Early career and projects
Manville had been attracted to the practical study of electricity at a time of invention and discovery. He obtained an apprenticeship with the well-known electrical firm of Woodhouse and Rawson where he met Madgen, with whom he first set up a practice as consulting electrical engineers. He later joined the Westminster firm of Kincaid and Waller, and was responsible for many important undertakings, including the tram system of Buenos Aires, considered a model of its kind.
Association with Dudley Docker
Manville, a pioneer British of electro-technology, was a partner in a Westminster electrical engineering consultancy which advised on the electrification of the London, Brighton and South Coast Railway and Docker's Metropolitan Amalgamated Carriage and Wagon Company supplied the equipment. They both served on the board of directors of the Metropolitan Railway and they stuck together during the First World War, with Manville leading the Association of British Chambers of Commerce and Docker presiding over the Federation of British Industry.

▬▬▬

▶ What the exercise asks: List every organization that the text about Manville mentions by name.

▬▬▬

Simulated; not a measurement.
{"formula": "GaSBr", "space_group": "Pmn2_1", "property": "spin–orbit splittings at the band edges", "method": {"name": "r²SCAN with spin–orbit coupling", "program": "dft", "known_error": "In our tests on 11 semiconductors with no atom heavier than tellurium, r²SCAN's split-off energies were typically 5% under the measured ones (in Carrier and Wei, arXiv:cond-mat/0403409), while its gaps are usually too narrow, and its spin splittings have had only one test against measurement (Sakano et al., arXiv:1205.3005)."}, "notes": ["The bands, and so the gap, were made self-consistent with spin–orbit coupling, with no atom moved.", "Coordinates of k are in the reciprocal axes of the conventional cell.", "The remaining notes are on the crystal's structure and ground state.", "The gap in r²SCAN+rVV10 is typically 20 to 30% too narrow, by our tests."], "values": {"r²SCAN_gap_without_the_coupling_eV": 2.63, "r²SCAN_gap_with_the_coupling_eV": 2.62, "valence_top_at": "zone-boundary point k = (0, 0.5, 0)", "conduction_bottom_at": "Γ", "valence_spin_splitting_meV": 0, "valence_spin_splitting_coefficient_α_eV_Å": 0.09, "conduction_spin_splitting_meV": 0, "conduction_spin_splitting_coefficient_α_eV_Å": 0.09}, "structure": {"cell": {"a": 3.69, "b": 7.8, "c": 5.276}, "sites": [["Ga", "2a", 0, 0.1217, 0], ["S", "2a", 0, 0.872, 0.2341], ["Br", "2a", 0, 0.366, 0.236]], "relaxed_in": "r²SCAN+rVV10", "starting_structure": "a calculated one from the Alexandria database"}, "ground_state": {"method": "r²SCAN+rVV10", "program": "dft", "energy_above_hull_meV_per_atom": 0, "magnetic_order": "none"}, "notes_on_the_results": {"notes": ["Without the coupling, neither edge is a threefold level that lies clear of the other bands, so no split-off energy is given.", "Spins at the valence edge: the band's two branches lie within 1 meV of each other. Near the zone-boundary point k = (0, 0.5, 0) they part by 2αk, with a linear coefficient α of 0.09 eV Å along [1 0 0] and next to nothing across it. The spins keep mostly to one axis, along [0 1 0]. Their component along it makes up 99% of their squared length, with each direction of k weighted by its splitting squared. Rashba's pattern makes up 40% of the spins' squared length, with the same weights.", "Spins at the conduction edge: the band's two branches lie within 1 meV of each other. Near Γ they part by 2αk, with a linear coefficient α of 0.09 eV Å along [0 1 0], 0.06 along [1 0 0], and next to nothing at right angles to both. The spins circle round the point at right angles to k, in Rashba's pattern. Their component along any one axis makes up at most 70% of their squared length, with each direction of k weighted by its splitting squared. Rashba's pattern makes up 96% of the spins' squared length, with the same weights."]}, "run_times": {"this_property": ["r²SCAN single point, 2 runs (6 atoms): 8 s (60 k-points) and 16 s (240 k-points) on 4 vCPUs (Intel Xeon).", "r²SCAN single point with band energies, 2 runs (6 atoms, 60 k-points): 8 s (bands at 8 k-points) and 13 s (bands at 90 k-points) on 4 vCPUs (Intel Xeon).", "r²SCAN+SOC single point with band energies (6 atoms, 60 k-points, with a search for the band edges over many further k-points): 26 s on 16 vCPUs (Intel Xeon).", "Together these used 9.9 vCPU-minutes."]}}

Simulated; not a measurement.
{"formula": "Y15Si9C", "space_group": "P6_3mc", "property": "orbital make-up of the electronic states", "method": {"name": "r²SCAN, with Löwdin's projections of the states", "program": "our DFT code", "known_error": "In our tests on 61 crystals, our DFT code and VASP agreed within 0.05 eV on a centre and 1 point on a share nine times in ten, but another choice of orbitals often changes a share by 10 to 60% of itself, and typically moves a centre by 0.1 eV, or by 0.3 for an early metal's d and 0.7 for a metal's p."}, "notes": ["Our DFT code projects the states on free atoms' orbitals, made orthogonal by Löwdin's method, and our own script averages over energy, so counts and shares are approximate.", "A shell's centre is the mean energy of the middle 80% of its filled states, over all its element's atoms, and its marks are the means around their 10% and 90% points. Its count includes its share of the bonds, so a formally empty shell has one too.", "Energies are from the Fermi level, and states are counted down to −17 eV. A shell may have gaps between its marks, so its centre is a mean and needn't be a level. Weight in a distant band can pull a mark far out, and the centre too.", "Densities of states are of both spins, and are converged to about 5%, except beside narrow peaks and in dips. Those at the Fermi level are averaged over about 0.1 eV, so beside a steep edge they take in its tail.", "The rest of the states lies in shells that aren't named, such as most elements' outer s, or in no orbital, as between the atoms. Most metals' empty p shells aren't projected on, so their neighbours' counts and shares take in part of that weight.", "The d shell of Y is wide enough to take in part of the neighbours' states, so its weight in the filled states and at the Fermi level can be too high."], "caution": "The crystal's structure or ground state is in some doubt; see the notes after the results.", "values": {"filled_shells": {"Y 4d": {"electrons_per_atom": 2.0, "centre_eV": -2.1, "lower_mark_eV": null, "upper_mark_eV": -0.4}, "Si 3p": {"electrons_per_atom": 3.2, "centre_eV": -2.08, "lower_mark_eV": -3.5, "upper_mark_eV": -1.0}, "C 2p": {"electrons_per_atom": 3.3, "centre_eV": -2.1, "lower_mark_eV": -3.4, "upper_mark_eV": -1.1}}, "states_at_the_fermi_level_per_eV_per_atom": 0.56, "mean_states_per_eV_per_atom_in_ranges_from_the_fermi_level": {"−1.5 to 0 eV": 0.6, "−0.3 to 0 eV": 0.4, "0 to 0.3 eV": 0.54, "0 to 1.5 eV": 0.67}, "shares_at_the_fermi_level_percent": {"Y 4d": 83, "Si 3p": 7, "C 2p": 1, "the rest": 8}, "states_at_the_fermi_level_per_eV_per_atom_of_its_element": {"Y 4d": 0.78, "Si 3p": 0.12, "C 2p": 0.14}}, "structure": {"cell": {"a": 14.595, "c": 6.49}, "sites": [["Y", "6c", 0.0808, 0.9192, 0], ["Y", "6c", 0.2543, 0.7457, 0.45], ["Y", "6c", 0.4127, 0.5873, 0.0121], ["Y", "12d", 0.0146, 0.3406, 0.736], ["Si", "6c", 0.1321, 0.8679, 0.4661], ["Si", "6c", 0.1991, 0.8009, 0.0168], ["Si", "6c", 0.4666, 0.5334, 0.4737], ["C", "2b", "1/3", "2/3", 0.2323]], "relaxed_in": "r²SCAN", "starting_structure": "a calculated one from the Materials Cloud three-dimensional crystals database, as copied in the data set Massive Atomic Diversity"}, "ground_state": {"method": "r²SCAN", "program": "our DFT code", "energy_above_hull_meV_per_atom": 0, "magnetic_order": "ferromagnetic", "kind_of_order_is_decided_in_this_method": false}, "notes_on_the_results": {"notes": ["Part of Y 4d lies far down, among the s bands, which pull its lower mark down to −6.3 eV, so that isn't given as a value.", "Within 1.5 eV of the Fermi level the density of states, per eV and atom and averaged over about 0.1 eV, is highest (0.98) at −1.05 eV. It stays above half of that from −2.88 to −0.73 eV, which reaches beyond those 1.5 eV. Within 1.5 eV of the Fermi level it is lowest (0.16) at −0.60 eV.", "The remaining notes are on the crystal's structure and ground state.", "DFT often gives a metal weak moments that the real one lacks, so this one's may not be real."]}, "run_times": {"this_property": ["Our DFT code, r²SCAN single point with density of states (50 atoms, 54 k-points, 360-point k-mesh for the density of states, spin-polarised): 21 min on 16 vCPUs (AMD EPYC)."]}}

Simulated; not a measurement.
{"formula": "TlFeMo2O8", "space_group": "P-3m1", "property": "refractive index and optical absorption", "method": {"name": "r²SCAN+U by independent particles, moved to HSE06's gap, without excitons, local fields, phonons or spin–orbit coupling", "program": "dft", "known_error": "We have no test on magnets, and in our tests on 54 other crystals with direct gaps over 1.2 eV, it missed the refractive index measured below the gap by 3% on average."}, "notes": ["In a magnet one shift for all transitions is crude, and those within an ion's own shell, which colour many such crystals, are missing. If p, d or f levels of Tl form a band edge, spin–orbit coupling mixes them, which can brighten a weak or forbidden transition, though not one that parity forbids, and can shrink the spread between polarisations.", "The onsets share the error of HSE06's gap. In our tests on 44 magnetic insulators of 3d metals, HSE06 missed the measured gap, mostly an edge of absorption, by 0.7 eV on average, and was usually too wide.", "The remaining notes are on the crystal's structure and ground state.", "In our tests on oxides, the gap in r²SCAN with a U missed measured ones by 0.5 eV on average, and was about as often too wide as too narrow.", "r²SCAN+U can choose the wrong magnetic order, or give one to a crystal that really has none."], "caution": "Some of these results are doubtful; see the notes after them.", "values": {"refractive_index_at_long_wavelengths": 2.02, "electronic_permittivity": 4.08, "refractive_index_at_589_nm": 2.09, "refractive_index_at_589_nm_by_polarisation": {"across c": 2.09, "along c": 2.1}, "birefringence_at_long_wavelengths": 0.018, "birefringence_at_589_nm": 0.014, "abbe_number": 18, "onset_of_direct_absorption_at_1_per_μm_eV": 3.75, "onset_above_band_gap_eV": 0.18, "onset_of_direct_absorption_at_10_per_μm_eV": 3.88, "direct_absorption_at_589_nm_per_μm": 0, "efficiency_of_an_ideal_solar_cell_0.5_μm_thick_by_direct_absorption_percent": 0.6}, "structure": {"cell": {"a": 5.708, "c": 7.345}, "sites": [["Tl", "1a", 0, 0, 0], ["Fe", "1b", 0, 0, 0.5], ["Mo", "2d", "1/3", "2/3", 0.2627], ["O", "2d", "1/3", "2/3", 0.0281], ["O", "6i", 0.1623, 0.8377, 0.3387]], "relaxed_in": "r²SCAN+U (U = 2.5 eV on Fe and 2.7 eV on Mo)", "starting_structure": "a calculated one from the Open Quantum Materials Database"}, "ground_state": {"method": "r²SCAN+U", "program": "dft", "energy_above_hull_meV_per_atom": 8, "magnetic_order": "antiferromagnetic", "kind_of_order_is_decided_in_this_method": false}, "notes_on_the_results": {"notes": ["Every transition is moved up by 0.74 eV, which makes the least direct gap 3.61 eV, as in HSE06. The band gap in HSE06 is 3.57 eV, and without phonons nothing is absorbed between the two.", "The transition across r²SCAN+U's least direct gap is weak: its Kane energy 2|p|²/m is 0.14 eV, as a mean over polarisations (0.19 across c and 0.02 along c). The first transition at that point whose mean Kane energy is 1 eV or more lies 1.95 eV higher.", "Some polarisation reaches 1 per μm at 3.62 eV, and at 3.77 eV all of them do, a spread of 0.14 eV. In between, the strongest absorption falls back to 1.8 per μm, at 3.74 eV.", "Up to 11 eV, the mean ε₂, smoothed by 0.1 eV, has peaks of 2.7 at 4.5 eV, 6.4 at 5.9 eV and 6.3 at 8.4 eV.", "The order of its spins splits polarisations that the given structure makes alike, so the spread of the onsets is unsure, and the birefringence may owe something to that order.", "The remaining notes are on the crystal's structure and ground state.", "The crystal lies 8 meV per atom above another structure of this formula, one from the Materials Project in space group Pnma.", "The magnetic order is undecided, since the lowest states are too close to rank with confidence.", "The gap depends on the order: in r²SCAN+U and on the same k-points, another state, with a net moment of 5.0 μB per formula unit, has a gap that is 0.23 eV narrower."]}, "run_times": {"this_property": ["HSE06 single point with band energies (24 atoms, 30 k-points, bands at 7 k-points, spin-polarised): 2.6 min on 16 vCPUs (Intel Xeon).", "r²SCAN+U single point with independent-particle optics (24 atoms, 144 k-points, 218 bands, k·p interpolation between the k-points, spin-polarised): 3.5 min on 16 vCPUs (Intel Xeon).", "r²SCAN+U single point with independent-particle optics (24 atoms, 144 k-points, 1 k-point for the optics, 71 empty bands, spin-polarised): 51 s on 16 vCPUs (Intel Xeon).", "Together these used 1.9 vCPU-hours."]}}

▬▬▬

▶ Response area: Woodhouse and Rawson; Kincaid and Waller; the London, Brighton and South Coast Railway; the Metropolitan Amalgamated Carriage and Wagon Company; the Metropolitan Railway; the Association of British Chambers of Commerce; the Federation of British Industry.